**Task brief**
Each line below has to be set down again exactly.

===== Data extract =====

Simulation summary

* orthorhombic ZrNb2 (space group Fmmm, #69), (010) face, thickness t = 19.7 Å: PBE work function φ 4.27 eV
* monoclinic ordered BiBr0.5I2.5 (space group Cm, #8), 2D sheet, 4-layer: r2SCAN+rVV10 (remark: doubtful) electron affinity χ 4.32 eV
* InGa5PAs5 (space group Cm), neutral P-on-Ga antisite (site 2 of 5), 36-atom cell: PBEsol+D3(BJ) theoretical electronic gap between occupied and empty levels 0.000 eV
* PbBrI (space group P3m1), sheet, 1 layer: rev-vdW-DF2 (remark: doubtful) electron affinity χ 4.27 eV
* monoclinic AuAl (space group P2_1/m, #11), (010) face, thickness t = 3.5 Å: PBE avg. NN distance r_NN 2.473 Å, film thickness (nucleus to nucleus) 1.496 Å, smallest interatomic separation 2.473 Å
* trigonal Sn2Ge3Si7 (space group P3m1, #156), neutral vacant Ge site (Va_{Ge}) (site 1 of 3), 36-atom supercell, referenced to the pure elements: MACE-MPA-0 (machine-learned potential) (remark: doubtful) formation energy E_f 2.58 eV
* orthorhombic ordered Ta0.5Nb0.5N (space group Amm2, #38), (100) face, thickness t = 10.3 Å: PW91 work function φ 4.22 eV
* AlB2P2As (space group P3m1): PBE+D3(BJ) electron band mass 0.38 m0
* Janus SnSSe (space group P3m1), sheet, 3 layers: PBE+D3(BJ) theoretical energy band gap 0.64 eV [measured: SnSSe (alloy, P-3m1): band gap 1.59 eV (nanostructure, diffuse reflectance)]
* 1T-hafnium disulfide (space group P-3m1, #164), 2D sheet, 1 monolayer: rVV10 electron affinity χ 5.20 eV
* rhombohedral ordered AlSe0.5S0.5 (space group R3m, #160), 2D sheet, 1 monolayer: PBEsol theoretical direct band gap 2.609 eV
* Ruddlesden-Popper Ba2ZrO4 (space group I4/mmm, #139), Sb substitutional on Zr (Sb_{Zr}), substituted fraction x = 1/5: vdW-DF-cx (remark: doubtful: it includes the strain energy of another functional's geometry) substitution energy 7.70 eV
* monoclinic Pb3ZrTi2O9 (space group Cm, #8), F substitutional on O (F_{O}) (site 3 of 6), substituted fraction x = 1/18: RPBE (remark: doubtful: it includes the strain energy of another functional's geometry) substitution energy -0.24 eV
* cubic Ni2CuZn (space group Fm-3m, #225), (110) face, thickness t = 8.0 Å: LDA (remark: doubtful) electronic density of states near the Fermi level (within about 0.2 eV) 0.545 states/eV per atom
* rhombohedral KNdTe2 (space group R-3m, #166): PBEsol V/N 36.2 A^3/atom [measured: volume 36.97 Å³/atom (diffraction)]
* Ga2AlBAs4 (space group P3m1): PBEsol cell length a 3.833 Å, c lattice constant 12.81 Å, volumetric mass density 4.857 g/cm^3, avg. NN distance r_NN 2.308 Å, smallest interatomic separation 2.090 Å
* monoclinic Mg2Zn5CdO8 (space group Pm, #6): HSE06@PBE theoretical energy band gap 2.66 eV
* monoclinic Mg8S6SeTe (space group Cm, #8): SCAN V/N 24.2 A^3/atom
* monoclinic InGa2Al2PAs4 (space group Cm, #8): PET-OMAD-S (machine-learned potential) enthalpy of formation -0.34 eV per atom
* quartz-type germanium dioxide, (0001) face, thickness t = 9.4 Å: PBEsol+D3 theoretical energy band gap 2.63 eV [measured: bulk GeO2 (hexagonal, quartz type, P3121): band gap 6.6 eV]
* w-BN (space group P63mc), (10-10) surface, 19.9 Å film: r2SCAN theoretical direct band gap 5.216 eV [measured: BN (hexagonal (h-BN), P63/mmc): smallest direct gap 6.45 eV (film, doped, 300 K, photocurrent excitation spectroscopy)]
* rock-salt CsCl (space group Fm-3m), (110) surface, 12.5 Å film: PBE surface energy γ 0.18 J/m2
* hexagonal TiMoSe2Te2 (space group P-6m2, #187), Sb substitutional on Se (Sb_{Se}), biaxially strained by -0.8% in the ordered crystal's own (0001) plane, 1 out of 8: PBE+D3(BJ) substitution energy 1.46 eV
* BiSb3Se2Te4, neutral vacant Te site (Va_{Te}) (site 1 of 4) in a sheet, cell size N_atoms = 20: PBE+D3 (remark: doubtful) VBM depth below vacuum 4.61 eV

=====

**Answer for the task**
Simulation summary

* orthorhombic ZrNb2 (space group Fmmm, #69), (010) face, thickness t = 19.7 Å: PBE work function φ 4.27 eV
* monoclinic ordered BiBr0.5I2.5 (space group Cm, #8), 2D sheet, 4-layer: r2SCAN+rVV10 (remark: doubtful) electron affinity χ 4.32 eV
* InGa5PAs5 (space group Cm), neutral P-on-Ga antisite (site 2 of 5), 36-atom cell: PBEsol+D3(BJ) theoretical electronic gap between occupied and empty levels 0.000 eV
* PbBrI (space group P3m1), sheet, 1 layer: rev-vdW-DF2 (remark: doubtful) electron affinity χ 4.27 eV
* monoclinic AuAl (space group P2_1/m, #11), (010) face, thickness t = 3.5 Å: PBE avg. NN distance r_NN 2.473 Å, film thickness (nucleus to nucleus) 1.496 Å, smallest interatomic separation 2.473 Å
* trigonal Sn2Ge3Si7 (space group P3m1, #156), neutral vacant Ge site (Va_{Ge}) (site 1 of 3), 36-atom supercell, referenced to the pure elements: MACE-MPA-0 (machine-learned potential) (remark: doubtful) formation energy E_f 2.58 eV
* orthorhombic ordered Ta0.5Nb0.5N (space group Amm2, #38), (100) face, thickness t = 10.3 Å: PW91 work function φ 4.22 eV
* AlB2P2As (space group P3m1): PBE+D3(BJ) electron band mass 0.38 m0
* Janus SnSSe (space group P3m1), sheet, 3 layers: PBE+D3(BJ) theoretical energy band gap 0.64 eV [measured: SnSSe (alloy, P-3m1): band gap 1.59 eV (nanostructure, diffuse reflectance)]
* 1T-hafnium disulfide (space group P-3m1, #164), 2D sheet, 1 monolayer: rVV10 electron affinity χ 5.20 eV
* rhombohedral ordered AlSe0.5S0.5 (space group R3m, #160), 2D sheet, 1 monolayer: PBEsol theoretical direct band gap 2.609 eV
* Ruddlesden-Popper Ba2ZrO4 (space group I4/mmm, #139), Sb substitutional on Zr (Sb_{Zr}), substituted fraction x = 1/5: vdW-DF-cx (remark: doubtful: it includes the strain energy of another functional's geometry) substitution energy 7.70 eV
* monoclinic Pb3ZrTi2O9 (space group Cm, #8), F substitutional on O (F_{O}) (site 3 of 6), substituted fraction x = 1/18: RPBE (remark: doubtful: it includes the strain energy of another functional's geometry) substitution energy -0.24 eV
* cubic Ni2CuZn (space group Fm-3m, #225), (110) face, thickness t = 8.0 Å: LDA (remark: doubtful) electronic density of states near the Fermi level (within about 0.2 eV) 0.545 states/eV per atom
* rhombohedral KNdTe2 (space group R-3m, #166): PBEsol V/N 36.2 A^3/atom [measured: volume 36.97 Å³/atom (diffraction)]
* Ga2AlBAs4 (space group P3m1): PBEsol cell length a 3.833 Å, c lattice constant 12.81 Å, volumetric mass density 4.857 g/cm^3, avg. NN distance r_NN 2.308 Å, smallest interatomic separation 2.090 Å
* monoclinic Mg2Zn5CdO8 (space group Pm, #6): HSE06@PBE theoretical energy band gap 2.66 eV
* monoclinic Mg8S6SeTe (space group Cm, #8): SCAN V/N 24.2 A^3/atom
* monoclinic InGa2Al2PAs4 (space group Cm, #8): PET-OMAD-S (machine-learned potential) enthalpy of formation -0.34 eV per atom
* quartz-type germanium dioxide, (0001) face, thickness t = 9.4 Å: PBEsol+D3 theoretical energy band gap 2.63 eV [measured: bulk GeO2 (hexagonal, quartz type, P3121): band gap 6.6 eV]
* w-BN (space group P63mc), (10-10) surface, 19.9 Å film: r2SCAN theoretical direct band gap 5.216 eV [measured: BN (hexagonal (h-BN), P63/mmc): smallest direct gap 6.45 eV (film, doped, 300 K, photocurrent excitation spectroscopy)]
* rock-salt CsCl (space group Fm-3m), (110) surface, 12.5 Å film: PBE surface energy γ 0.18 J/m2
* hexagonal TiMoSe2Te2 (space group P-6m2, #187), Sb substitutional on Se (Sb_{Se}), biaxially strained by -0.8% in the ordered crystal's own (0001) plane, 1 out of 8: PBE+D3(BJ) substitution energy 1.46 eV
* BiSb3Se2Te4, neutral vacant Te site (Va_{Te}) (site 1 of 4) in a sheet, cell size N_atoms = 20: PBE+D3 (remark: doubtful) VBM depth below vacuum 4.61 eV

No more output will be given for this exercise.